In terms of shape and size the Čepovan valley is without doubt the largest morphological feature in the western border of the High Karst. It crosses it at its widest part, a distance of almost 20 km. Undissected steep slopes descend from the plateau surface to the karstified bottom for 300 m. The bottom itself has an unusual shape as it is convex in its central part at altitudes between 650 and 670 m. From there the valley descends on both sides. Towards the north it descends for an additional 100 m and remains hanging at 550 m a.s.l., or 270 m above the present superficial riverbed of the Idrijca; to the south it descends for 200 m and close to Grgar it is at 450 m a.s.l.; on Preval above Dol, south of Grgar, it is 330 m a.s.l. or 190 m above the Soča riverbed near Solkan. This convex shape of a dry valley was perhaps caused by younger tectonic movements and it corresponds to the highest central ridge of Trnovski Gozd as supposed by WINKLER (1957); maybe its deepening on both sides
was caused by local superficial waters after the Cepovan river was captured. Superficial waters were partly preserved on the less permeable dolomite where small permanent springs are still available for water supply. They also feed the sinking stream that disappears immediately when it reaches the limestones and its Quaternary sediments are already accumulated more than a kilometre over the valley. Dammed waters on the border of the Grgar basin probably also contributed to deepening of the dry valley (Fig. 2.4.3).

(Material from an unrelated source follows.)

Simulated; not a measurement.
{"formula": "Eu3Au", "space_group": "Pnma", "property": "Bader charges", "method": {"name": "r²SCAN, with Bader's analysis of the density", "program": "our DFT code", "known_error": "In our tests on over 100 crystals, our DFT code's and VASP's mean charges of an element differed by 0.01 e in the median, and by about 0.3 e at most, in perchlorates, where our DFT code's match a calculation with all the electrons."}, "notes": ["A Bader charge is not an oxidation state: in a salt it's usually smaller, and in an alloy it also counts how the atoms share the space.", "Our own script averages the atoms' charges, and gives any maximum of the density on a bond between two like atoms of a non-metal or metalloid to those atoms.", "Electrons between the atoms, as in an electride, count as an atom's unless the density has a maximum there.", "The values leave out spin–orbit coupling.", "The remaining notes are on the crystal's structure and ground state.", "r²SCAN puts Eu's filled 4f levels too high, which narrows the gap of a compound of divalent Eu or closes it, and its volume can be 5% too small.", "r²SCAN can choose the wrong magnetic order in a metal."], "structure": {"cell": {"a": 7.786, "b": 10.22, "c": 6.909}, "sites": [["Eu", "4c", 0.0261, 0.25, 0.1402], ["Eu", "8d", 0.1755, 0.06, 0.6662], ["Au", "4c", 0.3796, 0.25, 0.9391]], "relaxed_in": "r²SCAN", "starting_structure": "a calculated one from the Materials Project"}, "values": {"mean_charges_e": {"Eu": 0.68, "Au": -2.03}, "mean_basin_volumes_Å3": {"Eu": 31.9, "Au": 41.6}}, "ground_state": {"method": "r²SCAN", "program": "our DFT code", "energy_above_hull_meV_per_atom": 0, "magnetic_order": "ferromagnetic"}, "run_times": {"this_property": ["Our DFT code, r²SCAN single point with Bader charges (16 atoms, 180 k-points, spin-polarised): 2.5 min on 16 vCPUs (AMD EPYC)."]}}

The higher border in the northern part of the Čepovan valley is interesting from a mor-phogenetical point of view. To the east just a narrow ridge of Kobilica and Vrše (909 m) are preserved above the deep valley of Trebuša; to the west there is close to the steep edge on Zgornji Lokovec a morphological karstified terrace between 850 to 900 m a.s.l. where there are remains of sediments, sand and gravel of the former Cepovan river. Even older fluvial gravel is preserved on the highest crest of Lokovec between 900 and 1000 m a.s.l. (HABIČ 1968; 1982). The Čepovan river started entrenchment into a wide gravel covered plain; its remains are found today on the border above the Idrijca valley, slightly over 1000 m high and to the south on the border above the Grgar basin about 800 m high, up to the steep edge above the Vipava Valley where near Lijak it diminished in down-bending folds to 600 to 700 m. Along wide the levelled surface of Banjšice, which reaches Voglarska Planota between Trnovo and Lokve in a form of an alluvial fan, the centra] ridge of Trnovski Gozd had existed before the deepening of the Cepovan valley. In fact it preserved its orographic properties at a time when Banjšice had been already exposed to fluviokarstic dissection.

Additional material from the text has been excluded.